Following on from my last blog, if a proposed action will affect the integrity of your management system, then it is a corrective or preventative action. Now, all we have to do is determine which action type of action is being implemented: corrective or preventative?
As mentioned previously, this is fairly straightforward and recognising what is triggering the action helps. If you have discovered that something has gone wrong, e.g., a customer’s delivery is late, your widgets are the wrong size, etc., then something needs to be put right or corrected; we implement corrective action. Alternatively, if you can envisage that a problem that could happen, but hasn’t yet, then you are looking to prevent the problem from occurring in the first place; we implement preventative action.
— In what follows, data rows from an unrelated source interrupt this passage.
{"formula": "GeSb4SnTe8", "sg": "C2/m", "case": "+2% biaxial strain in the (100) plane, other dimensions held", "xc": "DFT-LDA", "calculated band gap [eV]": 0.16}
{"formula": "half-Heusler AuMgSn", "sg": "F-43m", "case": "at 4.5 GPa", "observed": "AuMgSn (F-43m) at ambient pressure: a = 6.41 Å (diffraction)", "xc": "DFT (PBE)", "lattice constant a [Å]": 6.388, "density [g/cm³]": 8.665, "mean distance to the nearest neighbour [Å]": 2.766, "shortest distance from Au to its first shell of neighbours [Å]": 2.766, "longest distance from Au to its first shell of neighbours [Å]": 2.766, "change in volume [%]": -5.538}
{"formula": "GeHf2O6Sn", "case": "two-dimensional crystal, +1% biaxial strain in its plane", "xc": "SevenNet-0 (machine-learned potential)", "energy relative to the unstrained cell [meV/atom]": 1.753, "mean in-plane stress, positive in tension [N/m]": 1.115}
{"formula": "nickel(II) chloride (NiCl2)", "case": "two-dimensional crystal", "xc": "DFT-LDA", "remark": "without LO-TO splitting", "highest zone-center phonon frequency [cm⁻¹]": 275}
{"formula": "CdMg2S4Zn", "sg": "Cm", "xc": "DFT (PBE)", "formation energy [eV per atom]": -1.07}
{"formula": "Pt2SnTe6", "case": "two-dimensional crystal", "xc": "DFT-LDA", "electron affinity [eV]": 4.62}
{"formula": "β-tin(II) telluride", "observed": "volume 31.55 Å³/atom (diffraction)", "xc": "DFT (PBEsol)", "volume [Å³ per atom]": 30.9}
{"formula": "Si2Sn", "sg": "I-4m2", "case": "+0.8% biaxial strain in the (110) plane", "xc": "r2SCAN meta-GGA", "strain normal to the (110) plane [%]": -0.645}
{"formula": "wurtzite GaN", "sg": "P63mc", "observed": "band gap 3.4 eV (wurtzite, optical)", "xc": "r2SCAN meta-GGA", "calculated smallest direct gap [eV]": 2.351}
{"formula": "titania (TiO2)", "sg": "P21/c", "case": "on the lattice of HfO2", "observed": "unstrained TiO2 (anatase, I41/amd): smallest direct gap 3.98 eV (experiment quoted from earlier work)", "xc": "DFT-LDA", "calculated smallest direct gap [eV]": 2.610}
{"formula": "PbSnO2", "case": "sheet", "xc": "DFT (PBE)", "electron affinity [eV]": 2.18}
{"formula": "MgReS4", "sg": "P2/m", "xc": "PET-OMat-S (machine-learned potential)", "bulk modulus [GPa]": 87}
{"formula": "BiCrNi2O6", "sg": "Ama2", "xc": "PBE+U", "lattice constant a [Å]": 5.499, "lattice constant b [Å]": 12.13, "lattice constant c [Å]": 7.890}
{"formula": "Pd3Au", "sg": "Pm-3m", "case": "on the lattice of Ag3Au", "xc": "EAM (force field)", "remark": "without LO-TO splitting", "highest zone-center phonon frequency [cm⁻¹]": 143}
{"formula": "Ga3Nb", "sg": "I4/mmm", "xc": "r2SCAN meta-GGA", "density of states within about 0.2 eV of the Fermi level [states/eV per atom]": 0.133}
{"formula": "perovskite magnesium metagermanate", "case": "-0.5% biaxial strain in the (001) plane", "observed": "unstrained MgGeO3 (phase not stated): refractive index 1.759 (at 589 nm, greatest principal value)", "xc": "DFT (PBEsol)", "lowest optical phonon at the zone centre (negative if imaginary) [cm⁻¹]": -74.12, "mean electronic relative permittivity": 4.001, "long-wavelength refractive index (mean over directions)": 2.000}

So far so good, but what is it that triggers these actions, exactly?
Within a correctly-implemented management system, of whatever kind, there will be mechanisms allowing management to review activities, processes and products, to ensure that they continue to function within acceptable parameters. These mechanisms include all types of monitoring and measurement activities (for processes and products/services), management review/meetings, and internal auditing. I like to classify these system monitoring activities as either contemporaneous or reflective.
The contemporaneous monitoring and measurement activities, deployed directly into your processes, give you feedback about your systems as they are running currently and, when things go wrong, trigger your corrective actions. The reflective monitoring and measurement activities, including your management review/meetings and auditing activities, are when you are dedicating time to self-checking, and allow you to determine what could go wrong, triggering preventative action to stop it happening.
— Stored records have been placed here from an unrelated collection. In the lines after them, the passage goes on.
Simulation summary

* VMoRh3 (#15): DFT-r2SCAN E_f -0.3 eV atom⁻¹
* CaVF4 (I41md): r2SCAN+U Curie point temperature 2.3 K, mean-field critical temperature 3.5 K, paramagnetic Curie–Weiss temperature 3.5 K, spin wave (SW) bandwidth WSW 1.2 meV, stiffness constant D in the magnon dispersion E = Dq² 1.6 meV Å², exchange stiffness 0.02 pJ/m
* C11H12O4 (P-1): r2SCAN+rVV10 conduction-band effective mass 12.00 m₀
* SrCoWO6 (#5): r2SCAN+U shifted to the HSE06 gap n(589 nm) at 12° from c 2.15, real part of the refractive index at 589 nm with the electric field 12° off the a axis 2.42, nb(589 nm) 2.47
* La2PtAu (#38): DFT-r2SCAN Drude plasma energy ħΩ_p 4.66 eV, rms electron group velocity at EF 5.24 ×10⁵ m/s, product of electrical resistivity ρ and carrier mean free path λ 12.4 ×10⁻¹⁶ Ω m², smallest principal plasma frequency 4.33 eV, maximum Drude plasma frequency 5.12 eV, ρ × λ (best axis) 10.6 ×10⁻¹⁶ Ω m²
* C8H30N4O24Sc2 (#2): DFT-r2SCAN r2SCAN band gap without spin-orbit coupling 3.89 eV
* CsLiTl2Cl8 (R32): DFT-r2SCAN r2SCAN band gap without spin-orbit coupling 2.61 eV
* HfZrGa2 (#38): DFT-r2SCAN Drude plasma energy ħΩ_p 4.23 eV, rms electron group velocity at EF 5.14 ×10⁵ m/s, product of electrical resistivity ρ and carrier mean free path λ 14.4 ×10⁻¹⁶ Ω m², smallest principal plasma frequency 3.04 eV, maximum Drude plasma frequency 5.62 eV, ρ × λ (best axis) 7.78 ×10⁻¹⁶ Ω m²
* Fe4(PO4)3 (#9): DFT-HSE06 calculated minimum vertical gap between the valence and conduction bands 1.31 eV
* Mg3In4Ga (#139): DFT-r2SCAN E_f -0.1 eV atom⁻¹
* Ca3Au8Sb3 (#12), 121Sb Mössbauer spectrum: DFT-r2SCAN mean isomer shift δ with respect to InSb -0.10 mm/s
* Mn2V3O8 (#12): r2SCAN+U shifted to the HSE06 gap n(0) 2.33, ε∞ 5.45, n(589 nm) 2.52, optical anisotropy Δn in the long-wavelength limit 0.405, birefringence Δn at 589 nm 0.567, optical absorption edge at 1 μm⁻¹ (direct transitions only) 2.35 eV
Computed values

At the DFT (r2SCAN) level, N7 O14 Ti15 (#147) shows an incompressibility of 138 GPa. At the DFT (r2SCAN) level, TaNi13Pd2Al4 (P42/m) shows an incompressibility of 208 GPa. According to DFT (r2SCAN), Ga1 Ge1 Pt2 (#14) has an incompressibility of 159 GPa. At the DFT (r2SCAN) level, ThPd5Cd2 (P4/mmm) shows an incompressibility of 138 GPa. According to DFT (r2SCAN), Al4 Cu1 Na2 Si2 (#139) has an incompressibility of 54 GPa. At the DFT (r2SCAN) level, Ni3Cu6Ag2Au2Al6 (Cmmm) shows an incompressibility of 149 GPa. According to DFT (r2SCAN), Be1 O7 Pb2 Si2 (#15) has an incompressibility of 92 GPa. According to DFT (r2SCAN), N6 Ti5 (#65) has an incompressibility of 264 GPa. According to DFT (r2SCAN), Ge2 Ru2 Sm1 (#139) has an incompressibility of 141 GPa. At the r²SCAN+U level, CaNiGe2O6 (C2/c) shows an incompressibility of 114 GPa. At the DFT (r2SCAN) level, Y23AgAl8O48 (Pm) shows an incompressibility of 143 GPa. According to DFT (r2SCAN), As8 Au2 Cu1 La4 (#3) has an incompressibility of 71 GPa. At the r²SCAN+rVV10 level, Al15 In16 Mo1 Sb31 Te1 (#8) shows an incompressibility of 51 GPa. According to DFT (r2SCAN), B2 Co2 Fe3 (#65) has an incompressibility of 212 GPa. At the r²SCAN+U level, orthorhombic YFeO3 (#62) shows an incompressibility of 194 GPa. At the DFT (r2SCAN) level, Ir2 Pr1 Zr2 (#139) shows an incompressibility of 136 GPa. At the DFT (r2SCAN) level, BaSrC3 (P21/m) shows an incompressibility of 55 GPa. At the r²SCAN+rVV10 level, Au3 Ba3 C16 (#25) shows an incompressibility of 101 GPa. According to DFT (r2SCAN), Al12 Ti1 (#65) has an incompressibility of 99 GPa. According to DFT (r2SCAN), Ag2 Al5 Ti1 (#129) has an incompressibility of 112 GPa. At the DFT (r2SCAN) level, Cu1 Gd1 K1 O6 W1 (#4) shows an incompressibility of 75 GPa. According to r²SCAN+U, La1 Ni1 O6 Sr1 Ta1 (#7) has an incompressibility of 160 GPa. According to DFT (r2SCAN), Ca9 Mg4 Sb9 (#55) has an incompressibility of 39 GPa. At the r²SCAN+U level, Mn4 O9 Sb2 (#158) shows an incompressibility of 159 GPa. According to DFT (r2SCAN), BaAu2SnSe4 (P-421c) has an incompressibility of 30 GPa. At the DFT (r2SCAN) level, Ba6 Mg1 O26 Sr20 (#8) shows an incompressibility of 80 GPa. At the r²SCAN+rVV10 level, Cl2 I2 Ta1 (#71) shows an incompressibility of 19 GPa. According to DFT (r2SCAN), Al34 B1 Gd1 N36 (#156) has an incompressibility of 199 GPa. According to r²SCAN+U, Mo1 O3 (#19) has an incompressibility of 39 GPa. At the DFT (r2SCAN) level, O2 Y3 (#164) shows an incompressibility of 76 GPa. According to DFT-PBEsol, Co1 Si1 Ta1 (#62) has an incompressibility of 251 GPa. According to DFT (r2SCAN), Co1 Cu1 Ru1 (#156) has an incompressibility of 215 GPa.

Simulation summary

Within r2SCAN ΔSCF on r2SCAN+rVV10 geometries, an Al atom (bonded to 2 C and Cl, and to F of the surface) of intact adsorbed AlMe2Cl on amorphous Al2O3 with 7.2 F atoms/nm² (0.90 nm⁻² coverage) (remark: its lab check passed, but had no case like this; one small patch, and a learned potential made the glass; the surface is metastable, as it has a lower form; a bond of the surface opens) is found to have a core-level Al 2p3/2 binding-energy shift (relative to the substrate's own line) of -1.10 eV, an initial-state part of the Al 2p3/2 shift (relative to the substrate's own line) of -1.31 eV and a final-state (screening) part of the Al 2p3/2 shift (relative to the substrate's own line) of 0.21 eV.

Simulation summary

Q: What does optB88-vdW give for Ru substituting for Rh in SrRh2O6 (P-31m) (1 in 6)?
A: The near-Fermi-level density of states (DOS, window half-width ≈ 0.4 eV) is 0.722 states/eV per atom, the total magnetization of the cell is 0.000 μB and the maximum local spin moment is 0.000 μB.

Task: estimate the GGA-PBEsol result for Co₂PdNi₅ (R3m).
Answer: near-Fermi-level density of states (DOS, window half-width ≈ 0.4 eV) 1.333 states/eV per atom, spin polarization near the Fermi level -63.57 % and maximum local spin moment 1.755 μB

Given the above, it follows that the majority of your corrective actions should be coming from your everyday monitoring and measurement activities. Your systems must be implemented so that processes producing nonconforming product (any output that is outside acceptable parameters) is caught at the time at which it occurs, or at the very least recorded so that you can look back at what happened. I use an 80:20 guideline when I’m doing a gap analysis of the action triggers; around 80% of your corrective actions should be generated from your normal production or service provision activities, whilst around 80% of your preventative actions should be generated from your reviews and self-checking activities.
Does it really matter what triggers which action? Absolutely. If you trigger ratios are significantly different from those above, then you may need to question how your system has been implemented. For example, I worked with an organisation where the majority of their corrective actions were generated as a result of internal audit findings. In effect, the failure had occurred (and possibly made it out to the customer) and no one had noticed until however many months later when that part of the management system was audited! Really? If your monitoring and measurements systems are not picking-up nonconforming product, then what on Earth are you monitoring and measuring?
Between the contemporaneous and reflective systems, the majority of your actions should be comfortably within your control. Without such well implemented systems, managers spend too much time firefighting, and not enough time managing.
Oh, and as a final point, please don’t forget that the reason you are changing your management system is to make it better! Improvement is what we after not change for change’s sake. Do not mistake activity for progress.